He said: “Labour likes to criticise tax rises this parliament, thinking people don’t know why they have gone up — the furlough scheme, the energy price guarantee and billions of pounds of cost-of-living support, policies Labour themselves supported.
“Which is why it is playground politics to use those tax rises to distract debate from the biggest divide in British politics — which is what happens next.
“Conservatives recognise that whilst those tax rises may have been necessary, they should not be permanent. Labour do not.”
He added: “Taxes will go up under any future Labour government as sure as night follows day.
“Taxes will go down under a Conservative government because we will do the hard work necessary to keep our economy competitive.”

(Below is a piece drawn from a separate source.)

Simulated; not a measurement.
{"material": "amorphous SiO₂/largely crystalline HfO₂ with an oxide layer of 50% In and 50% Nb", "family": "dipole layers between amorphous silica and largely crystalline hafnia", "design": {"dopant": "Nb", "codopant": "In", "share": 50}, "added_cations_1e14_per_cm2": {"In": 3.63, "Nb": 3.63}, "method": "Learned potentials made this structure. NEP89 quenched the two films, and PET-MAD relaxed them, and then, with every mass set to 25 u, melted the middle of the stack at 5000 K, held it at 3200 K for 4.5 ps, cooled it to 1400 K in 9 ps and then to 100 K, and relaxed it. r²SCAN at 500 eV (PAW, Γ point, dipole correction) then relaxed it for up to 12 steps, towards 0.12 eV/Å. Atoms tagged 0 stayed where the potentials put them, and those tagged 2 moved as one body. The undoped stacks' and crystalline oxides' values were calculated beforehand in the DFT code, with the same PAW files. A threshold shift is the vacuum step of a blank, which is the same stack with a layer of HfO₂, less this stack's.", "check_against_measurements": "This method missed its check: for six elements, differences between mean shifts were 0.32 V off, where 0.25 was allowed and predicting no change gives 0.44. That supports a large change's direction, and not its size. The other quantities are unchecked. No measured shift was compared for In. No measured shift was compared for Nb.", "limits": "There is no silicon channel, gate metal or fixed charge, and the layer was put at the interface by hand. The potentials have no explicit long-range electrostatics. PET-MAD's energies favour large dipoles more than r²SCAN's do, so it probably exaggerates differences between layers. The slab's free faces can set its gap. The melt's height is fixed by an assumed volume for each oxide, which the added thickness mostly repeats.", "note": "This is one small glass. Its step scatters from glass to glass by 0.6 to 1.2 V, depending on the layer, so only the mean of many is a prediction. A state's shares are as the DFT code divides it among the atoms, and another division would give other shares.", "zero_of_the_shifts": "The blank only adds HfO₂ to HfO₂, which should shift nothing, yet its vacuum step lies 0.26 ± 0.05 V from that of the stack with no layer, for an unknown cause. So the zero of these shifts is unsure by about that much, and those from the blank were mostly more negative than the measured ones. This layer's mean shift is negative from the blank and positive from the stack with no layer, so the calculation doesn't show which way it moves a threshold.", "threshold_shift_of_all_cells_V": {"mean": -0.036, "standard_error": 0.068, "cells": 126, "mean_from_the_stack_with_no_layer": 0.229}, "r2SCAN": {"vacuum_step_hafnia_less_silica_eV": -1.451, "slab_gap_eV": 3.438, "highest_filled_state_shares": {"O": 0.95, "Si": 0.02, "Hf": 0.02, "In": 0.01, "Nb": 0.0}, "lowest_empty_state_shares": {"O": 0.32, "Si": 0.01, "Hf": 0.01, "In": 0.01, "Nb": 0.65}, "threshold_shift_V": 0.485, "largest_force_left_eV_per_angstrom": 0.1, "dopants": {"In": {"effective_coordination_number": 5.4, "oxygen_bond_angstrom": 2.173, "share_of_its_oxygens_on_Si": 0.21, "share_of_its_oxygens_on_Hf": 0.53}, "Nb": {"effective_coordination_number": 4.31, "oxygen_bond_angstrom": 1.901, "share_of_its_oxygens_on_Si": 0.29, "share_of_its_oxygens_on_Hf": 0.29}}, "Si_O_Si_bridges": 44, "oxygens_on_one_Si": 8, "O_O_bonds": 0}, "HSE06_on_that_structure": {"vacuum_step_hafnia_less_silica_eV": -1.514, "slab_gap_eV": 4.556}, "structure_from_the_learned_potentials": {"cell_angstrom": [10.5, 10.5, 29.0], "elements": "O Si Si Si O O O Si O O O O O O O Si O O Si Si O O Si O O Si O O Si O Si O Si O Si O O O Si O O O O O Si Si O O O Si O O O O Si O O Si O O O O O Si O Si O Si Si Si O O O O Hf O O O Hf Hf O Hf O Hf Hf O O Hf O O O O Hf O O O O Hf Hf O O O Hf O O Hf O O O O Hf O Hf Hf O O Hf Hf Hf O O O O O O O O O Hf O O Hf Hf Hf Hf O O O O Hf O O O O O In O Nb O O O O O In O O O O In O O Nb O In Nb O O Nb", "tags": "000101011001010100111011011100010111100000010000100101010111101011000101121212111112222212121112122222221121222112121211212212111121221211222111111111111111111111111111", "positions_angstrom": [[7.743, 0.365, 5.362], [9.655, 6.299, 7.981], [7.18, 1.645, 6.238], [8.628, 6.938, 10.904], [1.966, 5.513, 5.564], [2.603, 3.984, 9.445], [10.245, 7.582, 7.196], [1.921, 9.552, 10.079], [2.566, 0.542, 10.421], [6.762, 8.245, 5.168], [7.498, 1.3, 7.816], [0.365, 10.158, 10.246], [8.402, 5.485, 7.331], [6.835, 9.891, 12.524], [0.429, 5.288, 7.903], [9.421, 1.96, 13.132], [3.124, 0.401, 6.589], [3.268, 7.054, 7.327], [2.723, 9.112, 12.678], [1.946, 3.688, 10.878], [7.159, 6.262, 10.714], [9.973, 4.476, 5.611], [5.563, 6.419, 10.88], [5.4, 7.97, 11.312], [5.882, 6.712, 7.155], [4.06, 7.239, 14.453], [8.657, 8.513, 11.346], [7.395, 10.284, 9.936], [1.796, 0.036, 7.459], [5.55, 1.588, 6.038], [4.544, 6.226, 7.913], [2.264, 8.497, 11.23], [3.195, 3.532, 8.005], [9.353, 6.784, 9.47], [10.336, 4.929, 12.619], [9.508, 3.492, 12.514], [4.234, 5.607, 14.495], [1.057, 1.199, 8.353], [6.973, 10.341, 8.364], [4.412, 6.795, 5.029], [4.245, 4.676, 7.531], [9.366, 8.758, 5.177], [4.045, 2.17, 8.114], [3.202, 3.25, 11.814], [7.913, 9.271, 5.757], [8.308, 4.665, 5.933], [7.144, 5.593, 5.13], [2.264, 9.379, 8.504], [7.276, 5.422, 14.412], [2.872, 6.86, 5.749], [5.365, 10.351, 8.006], [4.752, 6.339, 9.491], [7.734, 9.245, 7.406], [9.55, 0.189, 16.113], [6.051, 6.814, 5.544], [0.808, 2.508, 10.704], [7.751, 3.126, 5.907], [8.061, 10.029, 11.425], [1.822, 10.25, 13.359], [4.18, 9.823, 12.546], [2.798, 7.786, 13.641], [1.903, 3.441, 6.993], [9.391, 6.099, 12.025], [0.908, 4.65, 6.47], [1.139, 4.87, 11.601], [5.534, 8.954, 12.562], [0.64, 10.018, 6.488], [0.274, 8.526, 5.996], [4.538, 0.976, 7.156], [1.08, 1.13, 9.969], [1.712, 7.989, 5.359], [9.006, 0.752, 12.033], [9.023, 3.894, 15.925], [2.121, 5.78, 22.15], [9.712, 2.248, 19.83], [10.094, 2.285, 21.944], [5.876, 9.262, 18.503], [2.122, 9.28, 22.153], [4.454, 2.289, 19.867], [4.446, 5.767, 19.857], [5.813, 2.202, 18.411], [9.761, 5.783, 19.77], [6.871, 7.794, 16.588], [3.588, 9.279, 23.55], [6.252, 0.536, 22.448], [7.367, 2.287, 22.151], [4.839, 5.785, 21.966], [6.252, 7.534, 22.449], [4.149, 7.516, 16.053], [4.882, 0.533, 23.923], [5.734, 5.86, 18.264], [7.698, 4.036, 23.967], [9.867, 9.288, 19.857], [5.956, 4.078, 20.247], [0.413, 6.199, 18.098], [7.364, 9.286, 22.154], [3.231, 9.307, 18.11], [3.587, 2.279, 23.55], [8.844, 2.284, 23.531], [10.137, 7.535, 23.898], [7.696, 0.537, 23.966], [10.093, 5.784, 21.943], [3.586, 5.779, 23.548], [4.839, 9.285, 21.967], [0.748, 7.526, 20.288], [1.923, 0.528, 18.504], [2.439, 7.529, 23.967], [8.645, 0.473, 19.971], [2.44, 4.029, 23.966], [4.883, 7.531, 23.924], [1.008, 0.53, 22.431], [5.429, 8.008, 13.917], [1.948, 7.587, 18.633], [1.008, 4.029, 22.429], [3.362, 0.516, 20.033], [2.439, 0.529, 23.971], [7.127, 3.964, 18.579], [8.844, 5.783, 23.531], [1.918, 4.003, 18.449], [3.424, 4.04, 20.098], [10.138, 4.031, 23.899], [9.55, 7.698, 15.871], [10.135, 0.534, 23.899], [4.883, 4.033, 23.925], [5.931, 7.468, 20.333], [4.84, 2.286, 21.968], [5.928, 0.521, 20.326], [3.955, 0.105, 15.243], [4.484, 9.321, 19.926], [3.392, 7.576, 20.08], [2.122, 2.278, 22.153], [7.151, 7.46, 18.71], [1.007, 7.53, 22.429], [8.843, 9.284, 23.531], [7.092, 0.615, 18.562], [7.366, 5.785, 22.152], [8.468, 9.162, 18.211], [8.663, 4.013, 20.028], [7.698, 7.534, 23.965], [6.252, 4.035, 22.449], [10.093, 9.284, 21.944], [1.097, 4.037, 16.628], [0.711, 0.512, 20.274], [8.3, 2.281, 18.226], [1.68, 0.92, 16.341], [10.384, 2.256, 16.169], [2.962, 5.789, 18.32], [4.22, 4.03, 13.217], [0.454, 2.086, 18.282], [0.686, 4.099, 20.104], [5.749, 3.228, 13.641], [8.143, 2.069, 14.156], [0.703, 9.272, 18.34], [5.901, 6.024, 16.091], [4.912, 5.374, 11.933], [3.145, 2.771, 14.366], [0.252, 1.774, 14.079], [8.247, 5.741, 18.278], [5.074, 9.367, 16.507], [8.698, 7.541, 20.081], [3.031, 2.31, 18.31], [8.564, 9.207, 16.299], [0.336, 5.303, 14.077], [10.315, 5.659, 16.014], [7.399, 3.692, 14.922], [6.368, 3.946, 16.514], [6.897, 10.472, 16.503], [2.488, 1.03, 14.68]]}, "structure_after_r2SCAN": {"cell_angstrom": [10.5, 10.5, 29.0], "elements": "O Si Si Si O O O Si O O O O O O O Si O O Si Si O O Si O O Si O O Si O Si O Si O Si O O O Si O O O O O Si Si O O O Si O O O O Si O O Si O O O O O Si O Si O Si Si Si O O O O Hf O O O Hf Hf O Hf O Hf Hf O O Hf O O O O Hf O O O O Hf Hf O O O Hf O O Hf O O O O Hf O Hf Hf O O Hf Hf Hf O O O O O O O O O Hf O O Hf Hf Hf Hf O O O O Hf O O O O O In O Nb O O O O O In O O O O In O O Nb O In Nb O O Nb", "tags": "000101011001010100111011011100010111100000010000100101010111101011000101121212111112222212121112122222221121222112121211212212111121221211222111111111111111111111111111", "positions_angstrom": [[7.743, 0.365, 5.362], [9.655, 6.299, 7.981], [7.18, 1.645, 6.238], [8.554, 6.843, 10.892], [1.966, 5.513, 5.564], [2.558, 3.971, 9.439], [10.245, 7.582, 7.196], [1.834, 9.515, 10.06], [2.458, 0.493, 10.474], [6.762, 8.245, 5.168], [7.498, 1.3, 7.816], [0.271, 10.119, 10.174], [8.402, 5.485, 7.331], [6.699, 9.77, 12.532], [0.429, 5.288, 7.903], [9.272, 1.853, 13.125], [3.124, 0.401, 6.589], [3.268, 7.054, 7.327], [2.567, 9.006, 12.648], [1.87, 3.623, 10.846], [7.099, 6.144, 10.701], [9.973, 4.476, 5.611], [5.5, 6.277, 10.898], [5.313, 7.798, 11.408], [5.882, 6.712, 7.155], [3.848, 7.099, 14.421], [8.541, 8.409, 11.366], [7.326, 10.224, 9.943], [1.796, 0.036, 7.459], [5.55, 1.588, 6.038], [4.544, 6.226, 7.913], [2.13, 8.421, 11.181], [3.195, 3.532, 8.005], [9.313, 6.759, 9.469], [10.242, 4.814, 12.628], [9.421, 3.375, 12.507], [4.037, 5.467, 14.42], [1.057, 1.199, 8.353], [6.973, 10.341, 8.364], [4.412, 6.795, 5.029], [4.245, 4.676, 7.531], [9.366, 8.758, 5.177], [4.045, 2.17, 8.114], [3.112, 3.08, 11.746], [7.913, 9.271, 5.757], [8.308, 4.665, 5.933], [7.144, 5.593, 5.13], [2.264, 9.379, 8.504], [7.022, 5.26, 14.45], [2.872, 6.86, 5.749], [5.365, 10.351, 8.006], [4.719, 6.308, 9.49], [7.734, 9.245, 7.406], [9.225, -0.014, 16.128], [6.051, 6.814, 5.544], [0.699, 2.482, 10.651], [7.751, 3.126, 5.907], [7.936, 9.921, 11.442], [1.637, 10.111, 13.34], [4.033, 9.704, 12.533], [2.626, 7.646, 13.558], [1.903, 3.441, 6.993], [9.33, 5.985, 11.99], [0.908, 4.65, 6.47], [1.101, 4.764, 11.675], [5.389, 8.841, 12.604], [0.64, 10.018, 6.488], [0.274, 8.526, 5.996], [4.538, 0.976, 7.156], [1.001, 1.093, 9.957], [1.712, 7.989, 5.359], [8.879, 0.641, 12.035], [8.753, 3.719, 15.949], [1.669, 5.562, 22.156], [9.308, 2.027, 19.83], [9.642, 2.067, 21.949], [5.486, 9.05, 18.482], [1.67, 9.063, 22.158], [4.051, 2.074, 19.872], [4.042, 5.559, 19.854], [5.421, 1.993, 18.416], [9.344, 5.562, 19.781], [6.554, 7.584, 16.59], [3.135, 9.061, 23.556], [5.8, 0.318, 22.454], [6.915, 2.07, 22.156], [4.387, 5.568, 21.972], [5.8, 7.316, 22.454], [3.832, 7.335, 16.024], [4.43, 0.315, 23.928], [5.342, 5.644, 18.251], [7.246, 3.818, 23.973], [9.462, 9.075, 19.859], [5.533, 3.87, 20.25], [0.027, 5.958, 18.126], [6.912, 9.068, 22.159], [2.841, 9.089, 18.119], [3.135, 2.061, 23.556], [8.392, 2.067, 23.537], [9.684, 7.317, 23.903], [7.244, 0.32, 23.972], [9.641, 5.566, 21.949], [3.134, 5.562, 23.554], [4.387, 9.067, 21.973], [0.322, 7.307, 20.296], [1.539, 0.309, 18.506], [1.987, 7.311, 23.972], [8.228, 0.256, 19.972], [1.987, 3.812, 23.972], [4.431, 7.313, 23.929], [0.556, 0.312, 22.437], [5.226, 7.933, 13.986], [1.55, 7.374, 18.657], [0.555, 3.812, 22.434], [2.946, 0.294, 20.042], [1.987, 0.311, 23.977], [6.731, 3.741, 18.592], [8.392, 5.566, 23.536], [1.535, 3.791, 18.479], [3.013, 3.833, 20.108], [9.686, 3.813, 23.905], [9.252, 7.501, 15.91], [9.683, 0.316, 23.904], [4.431, 3.815, 23.93], [5.512, 7.26, 20.322], [4.388, 2.068, 21.973], [5.505, 0.297, 20.319], [3.67, -0.031, 15.248], [4.084, 9.109, 19.916], [2.977, 7.369, 20.1], [1.67, 2.06, 22.158], [6.768, 7.258, 18.714], [0.555, 7.313, 22.434], [8.391, 9.066, 23.536], [6.708, 0.404, 18.554], [6.914, 5.567, 22.157], [8.104, 8.948, 18.217], [8.242, 3.789, 20.039], [7.245, 7.316, 23.971], [5.8, 3.817, 22.455], [9.64, 9.066, 21.949], [0.813, 3.817, 16.627], [0.285, 0.308, 20.279], [7.915, 2.066, 18.226], [1.386, 0.745, 16.345], [10.067, 2.041, 16.177], [2.578, 5.588, 18.333], [4.06, 3.859, 13.177], [0.073, 1.882, 18.288], [0.262, 3.879, 20.121], [5.572, 3.023, 13.605], [7.983, 1.948, 14.129], [0.312, 9.063, 18.358], [5.589, 5.807, 16.103], [4.841, 5.183, 11.89], [2.946, 2.63, 14.318], [0.078, 1.617, 14.092], [7.849, 5.527, 18.298], [4.754, 9.175, 16.47], [8.281, 7.328, 20.092], [2.648, 2.099, 18.338], [8.236, 8.995, 16.298], [0.16, 5.199, 14.107], [10.037, 5.458, 16.028], [7.145, 3.522, 14.912], [6.08, 3.732, 16.491], [6.571, 10.27, 16.506], [2.215, 0.913, 14.685]]}, "run_times": ["melt and quench of 2 cells with the learned potential PET-MAD, 64 runs (168 atoms): 4,223 to 6,777 s each on 4 vCPUs (AMD EPYC).", "r²SCAN relaxation, 127 runs (168 atoms): 143 to 1,041 s each on 16 vCPUs (AMD EPYC, Intel Xeon).", "HSE06 single point, 4 runs (168 atoms): 606 to 761 s each on 16 vCPUs (AMD EPYC, Intel Xeon)."]}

Hunt also repeated his pledge to eventually scrap National Insurance, a policy which Labour has said will cost £46 billion a year.
James Murray, Labour’s shadow financial secretary to the Treasury, said: “There is nothing Jeremy Hunt can say or do to hide that fact that working people are worse off after 14 years of economic failure under the Conservatives.
“The tax burden is at a 70-year high and the average household is forecast to be £870 worse off under Rishi Sunak’s tax plan.
“Now Jeremy Hunt is desperately trying to distract from reality with his reckless £46 billion unfunded tax plan to abolish national insurance.”